What is the difference between release management and change management?

Release management focuses specifically on planning, building, testing, and deploying software releases to production. Change management is a broader ITIL discipline that governs how all changes to IT services are evaluated, approved, and tracked. Release management usually sits within an overall change management policy framework, handling the technical delivery of new features to end users, while change management handles the governance and risk assessment around it.

What are the key stages of the release management process?

The release management process typically follows six stages: requesting a change, planning the release, designing and building the feature, testing and iterating, final review and sign-off, and deploying to production. After deployment, teams monitor performance and feed improvements back into the next cycle.

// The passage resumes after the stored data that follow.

# Properties predicted by machine learning for real and hypothetical materials

Calculations on Y2GeSe (space group Fm-3) with ML-HSE yield a predicted band gap of 0.00 eV.

With ML-r2SCAN+rVV10, we obtain for melt-quenched amorphous TiO2-In2O3-Ta2O5 (molar ratio 88.9:8.9:2.2) (remark: a learned potential made the glass) an elastic modulus of 121 GPa.

Calculations on the a-SiO1.22N0.52/InAs interface with ML-r2SCAN with hybrid band edges (remark: a learned potential made the glass; this method failed a lab check) yield a conduction band offset E_c(Si1O1.22N0.52) − E_c(InAs) of 4.49 eV.

With ML-r²SCAN, we obtain for Ta and Mo on each other's sites in Ta3Mo (space group Fm-3m) (charge: 0) a total energy change on exchanging the positions of two nearby atoms of 0.01 eV.

With an ML model of a dielectric-dependent hybrid + SOC, we obtain for the β-Al1.25In0.25Ga0.5O3/β-Al0.5In0.25Ga1.25O3 heterojunction (substrate: β-Al0.25In0.25Ga1.5O3(010)) (remark: this method failed a lab check) a conduction band offset E_c(β-Al0.5In0.25Ga1.25O3) − E_c(β-Al1.25In0.25Ga0.5O3) of -0.50 eV.

Calculations on Mg and B on each other's sites in ThMg35B72 (space group Cm) (charge: 0) with ML-r²SCAN yield a total energy change on exchanging the positions of two nearby atoms of 2.90 eV.

With an ML model of a dielectric-dependent hybrid + SOC, we obtain for β-Ga2O3/β-Al1.25In0.5Ga0.25O3 on β-Al0.5Sc1.5O3(001) (remark: this method failed a lab check) a valence band offset E_v(β-Ga2O3) − E_v(β-Al1.25In0.5Ga0.25O3) of 0.05 eV.

With ML-r2SCAN+rVV10 with HSE06 band edges, we obtain for the cubic TiN(100)/cubic CsCl(110) interface (remark: this method failed a lab check) an n-type Schottky barrier of 1.72 eV.

Calculations on an In4Tl2Cl4Te19(110) slab (space group #81) with ML-r²SCAN yield a surface formation energy of 0.13 J/m2.

With ML-r²SCAN, we obtain for Mn2RhPd (space group #63) a bulk modulus B_0 of 153 GPa.

With ML-r²SCAN, we obtain for YZr4Zn5 (space group P4/mmm) a predicted band gap of 0.00 eV.

Calculations on Gd3Si5 on diamond(111) with ML-r²SCAN yield an interface energy of 2.94 J/m2.

Calculations on Pb2ZrHfO6 (space group P4mm) with ML-r²SCAN yield a G of 56 GPa.

With ML-HSE, we obtain for Rb4InNCl12 (space group P4/mmm) a predicted band gap of 2.30 eV.

Calculations on Hf3Rh5 on c-BN(001) with ML-r2SCAN with HSE06 band edges (remark: this method failed a lab check) yield an n-type Schottky barrier of 3.38 eV.

Calculations on crystalline Mo3TaC4 on a-HfO2 with ML-r²SCAN (remark: a learned potential made the glass; this method failed a lab check) yield an effective work function (EWF) of 4.26 eV.

With ML-GGA-PBEsol, we obtain for an ordered Zr0.25Ti0.75Au(103) slab (space group #99) a surface formation energy of 1.81 J/m2.

Calculations on BiPu3Rb3Se2S6 (space group #99) with ML-r2SCAN+rVV10 yield a predicted band gap of 0.00 eV.

With ML-r2SCAN+rVV10, we obtain for a trigonal La2O3(0001)/cubic CaO(100) junction (remark: this method failed a lab check) an ideal work of separation (W_sep) of 0.77 J/m2.

Calculations on 1L-MoS2/Rh(111) with ML-r2SCAN+rVV10 yield an energy per unit area to separate the interface into unrelaxed slabs of 1.67 J/m2.

With ML-r²SCAN, we obtain for SrRaP2O7 (space group #2) an ε_∞ of 2.74.

With an ML model of an optimally tuned hybrid, we obtain for magnesium silicon nitride (MgSiN2) (space group #122) a predicted band gap of 5.66 eV.

Calculations on PtZnNbSc2La10 (space group #71) with ML-r²SCAN yield a predicted band gap of 0.00 eV.

With an ML model of a dielectric-dependent hybrid + SOC, we obtain for the LaLuO3/Na0.5K0.5NbO3 heterojunction (substrate: CaTiO3(001)) (remark: this method failed a lab check) a valence band offset E_v(LaLuO3) − E_v(K0.5Na0.5NbO3) of 0.63 eV.

Calculations on melt-quenched amorphous Ga2O3–MgO–TiO2–In2O3 (22.6 mol% Ga2O3, 40 mol% MgO, 31 mol% TiO2, 6.5 mol% In2O3) with ML-r2SCAN+rVV10 (remark: a learned potential made the glass) yield a ΔE_f of -2.61 eV atom⁻¹.

With ML-r2SCAN+rVV10, we obtain for Be2MgH12S (space group #166) a G of 11.4 GPa.

Calculations on a DyHoO3(302) slab (space group #62) with ML-r²SCAN (remark: 4f levels left out) yield an ionization potential (IP) of 5.73 eV.

With ML-r2SCAN+rVV10, we obtain for melt-quenched amorphous GeO2-ZrO2 (molar ratio 54:46) (remark: a learned potential made the glass) a ΔE_f of -2.60 eV atom⁻¹.

With ML-r²SCAN, we obtain for Y as a dilute alloying solute in fcc platinum a solution energy referenced to the solute's elemental chemical potential of -3.85 eV.

Calculations on a (110)-oriented surface of germanium tetrabromide (GeBr4) (space group #217) with ML-r²SCAN yield an ionization potential (IP) of 7.57 eV.

Calculations on Al7RuCa2 (space group #99) with ML-r²SCAN yield a bulk modulus B_0 of 73 GPa.

Calculations on SbIF2 (space group #29) with ML-r²SCAN yield an electron band mass of 1.04 m₀.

How is release management different for mobile apps?

Mobile releases must go through app store review processes (which can take days), which means teams can't push instant hotfixes the way web teams can. Mobile teams also manage platform-specific builds for iOS and Android, maintain multiple app versions simultaneously, and coordinate phased rollouts across stores.

What tools do teams use for release management?

Release management tools range from general-purpose platforms like Jira and Azure DevOps to purpose-built solutions designed for specific workflows. For mobile teams, the tool needs to be able handle app store submissions, multi-platform builds, phased rollouts, and over-the-air (OTA) updates. Bitrise Release Management is designed specifically for mobile, coordinating the entire process from build to app store across iOS and Android.